Rather than creating N different intrinsics for
@llvm.experimental.vector.interleaveN, this changes the type to accept a
variadic number of arguments, which determines the interleave factor.
Conversely, the interleave factor for the deinterleave intrinsics is
determined by the number of return types.

This does not add support for code generation for factors > 2 yet, which
will be added in a later patch.

Diff Detail

Event Timeline

luke created this revision.Mar 7 2023, 3:32 AM
Herald added a project: Restricted Project. · View Herald TranscriptMar 7 2023, 3:32 AM
luke requested review of this revision.Mar 7 2023, 3:32 AM
luke added inline comments.Mar 7 2023, 3:39 AM
llvm/docs/LangRef.rst
17791

Even though there is really only overloaded type in this intrinsic, I've suffixed the result type as well to disambiguate the various interleave factors:
e.g. a deinterleave of <vscale x 8 x i32> could either decompose to 2 x <vscale x 4 x i32> or 4 x <vscale x 2 x i32>, and we need separate declarations for them.

luke updated this revision to Diff 502978.Mar 7 2023, 3:47 AM

Update ISDOpcodes documentation and fix integer conversion

luke added inline comments.Mar 7 2023, 3:54 AM
llvm/include/llvm/IR/Intrinsics.td
2120–2128

This is the main disadvantage of using just one intrinsic to represent all factors: We have to use variadic arguments which complicates the type signature, and we need to do the verification ourselves in Verifier.cpp.

I also considered just creating separate intrinsics for each interleave factor, but didn't like the duplication that would be required in Legalise*Types.cpp/SelectionDAGBuilder.cpp.

luke updated this revision to Diff 502985.Mar 7 2023, 4:24 AM

Fix deinterleave mask on fixed length vectors with NF>2

luke updated this revision to Diff 503004.Mar 7 2023, 5:34 AM

Add tests for fixed length vectors on RISC-V

luke added inline comments.Mar 7 2023, 5:42 AM
llvm/test/CodeGen/RISCV/rvv/vector-deinterleave-fixed.ll
371

I was aiming to improve the generated code for deinterleaves in a follow up patch, but can do it in this patch if preferred.
I would have expected it to have loaded a gather mask from memory here like in the interleave case.

paulwalker-arm added inline comments.Mar 7 2023, 9:50 AM
llvm/include/llvm/IR/Intrinsics.td
2120–2128

I don't like this change because I feel it makes the intrinsics cumbersome to work with due to them being so open-ended when compare to the current form.

That said, based on the rational I don't think the change is necessary because when designing the initial support we concluded there was no need for the instrinsics and ISD nodes to follow the same interface and in fact good reasons for them to differ.
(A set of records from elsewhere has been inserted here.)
Simulation summary

Ba4Al6O12S [No. 217]; DFT (r2SCAN); Voigt-Reuss-Hill Poisson ratio ν_VRH 0.304; longitudinal wave speed cL in a polycrystal 6.255 km s⁻¹; S-wave velocity of the polycrystalline material 3.318 km s⁻¹; θD from the mean sound velocity 416.1 K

Simulation summary

Q: What does r²SCAN give for BaAgGe (Pmma)?
A: The resistivity times mean free path along worst axis is 57.0 ×10⁻¹⁶ Ω m².

Task: estimate the r²SCAN result for CFe2Mn3Si (Cmcm).
Answer: nearest neighbours (Fe–C) 2.00 Å, nearest neighbours (Mn–C) 2.08 Å, nearest neighbours (Fe–Si) 2.32 Å and nearest neighbours (Mn–Fe) 2.49 Å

Simulation summary

CaSb2F12 (C2), sheet, 2 layers
functional: HSEsol
calculated lowest direct band-gap energy E_dir: 7.320 eV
Simulation summary

tetragonal IrNi in I4_1/amd / DFT-HSE06 / density of states within about 0.2 eV of the Fermi level 0.712 states/eV per atom / mean Fermi velocity 4.653 10⁵ m/s / shear modulus (Hill average) 142.4 GPa / Young's modulus (Hill average) 370.6 GPa / elastic constant C11 423.7 GPa / elastic constant C12 275.9 GPa
monoclinic SnBi4S7 in Cm, uniaxial strain ε = -1.5% along [100] / B3PW91 / calculated band gap 1.33 eV
trigonal La2Co2ZnCd in P-3m1 / r²SCAN+rVV10 (remark: doubtful: a missing or small moment may come from starting with too little spin, or none) / volume 21.4 Å³/atom
trigonal Sr3MgFe2O9 in P3m1 / PET-OMat-S (machine-learned potential) / elastic constant C44 64.65 GPa / Poisson's ratio (Hill average) 0.243 / longitudinal speed of sound in a polycrystal 6.231 km/s / transverse speed of sound in a polycrystal 3.629 km/s / elastic Debye temperature 523.0 K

Simulation summary

At the r²SCAN level, BaCaCoN2 (C2/m) (at 300 K) shows a κph of 4.9 W m-1 K-1, a lattice thermal conductivity without isotope scattering of 4.9 W m-1 K-1, a lattice thermal conductivity including grain-boundary scattering (100 nm grains) of 3.1 W m-1 K-1, a phonon thermal diffusivity Dph of 2.6 mm²/s, an isochoric volumetric heat capacity of 1.85 MJ/(m³ K) and a specific-heat-weighted anharmonic phonon linewidth in percent of frequency of 2.3.
At the r²SCAN+U level, rhombohedral BiNi2ScO6 (R3, no. 146) (at 600 kelvin) shows an ω at 50% κph accumulation of 56 cm⁻¹ and an ω at 90% κph accumulation of 110 cm⁻¹.
According to r²SCAN+rVV10, monoclinic SnC2O4 (tin(II) oxalate) (C2/c, no. 15) has an enthalpy of formation of -1.3 eV/atom.
At the HSE06 with spin–orbit coupling level, monoclinic Cu2InGaTe2Se2 (C2, no. 5) shows a relaxation-time-normalized electrical conductivity of the undoped crystal at 600 K of 0.00068 ×10¹⁸ per Ω m s and a relaxation-time-normalized electrical conductivity of the undoped crystal at 900 K of 0.020 ×10¹⁸ per Ω m s.
According to r²SCAN, rhombohedral Ba3La4O9 (R3, no. 146) has an elastic stiffness constant C11 of 147 GPa, an elastic stiffness constant C12 of 81.7 GPa, an elastic stiffness constant C13 of 58.7 GPa, an elastic stiffness constant C33 of 154 GPa, an elastic stiffness constant C44 of 23.5 GPa and an elastic stiffness constant C14 of 1.4 GPa.
According to r²SCAN with spin–orbit coupling, electrons in Ba2LaTaO6 (P21/c) has a Seebeck coefficient (1e+18 cm⁻³ doping, 600 K) of -686 uV/K, a Seebeck coefficient (1e+19 cm⁻³ doping, 600 K) of -488 uV/K, a Seebeck coefficient (1e+20 cm⁻³ doping, 600 K) of -294 uV/K and a Seebeck coefficient (1e+21 cm⁻³ doping, 600 K) of -131 uV/K.
According to PBEsol with spin–orbit coupling, tetragonal Mg3PtAu2 (P4/mmm, no. 123) has a transition temperature Tc calculated with μ* set to 0.10 of 0.16 K and a transition temperature Tc calculated with μ* set to 0.16 of 0.00 K.
According to r²SCAN, tetragonal Hf2Ni (I4/mcm, no. 140) has a plasma energy ħω_p along a of 1.9 eV and a ħω_p,c of 2.2 eV.
At the r²SCAN+rVV10 level, Rb2PtS2 (Immm) shows a hull distance of 0.0 meV atom⁻¹, a cohesive energy of 3.89 eV/atom, a density of 5.54 g/cm³ and a heat of formation with spin-orbit effects included of -1.094 eV/atom.
According to r²SCAN, L21 ScAu2In has a one-dimensional r.m.s. amplitude of vibration of scandium atoms at 0 K of 0.049 Å, a one-dimensional r.m.s. amplitude of vibration of gold atoms at 0 K of 0.042 Å and a one-dimensional r.m.s. amplitude of vibration of indium atoms at 0 K of 0.041 Å.
At the r²SCAN level, HgGeS (P3m1) shows a powder d_eff of 42.6 pm/V, a d_max for E(2ω) ∥ E(ω) of 62.0 pm/V and a nonlinear optical Miller delta δM of 0.042 pm/V.
At the r²SCAN+U level, orthorhombic BaCo(SeO3)2 (Pnma, no. 62) (at 300 kelvin) shows a cubic force at classical thermal amplitudes (% of harmonic) of 17, a percentage contribution of four-phonon processes to the scattering of heat-carrying phonons of 16 and a wave-like tunneling share of κL in percent of 23.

This means it's perfectly acceptable to add more intrinsics (i.e. int_experimental_vector_interleave3, int_experimental_vector_interleave4...) that all lower to the same ISD node. This is why the intrinsic is numbered and the ISD is not.

llvm/test/CodeGen/RISCV/rvv/vector-deinterleave-fixed.ll
405

This is not how the intrinsic will be written because the overloaded types is now a struct. You can see this by passing the test files through opt where you'll see the function name will be llvm.experimental.vector.deinterleave.sl_v2i64v2i64v2i64s.v6i64.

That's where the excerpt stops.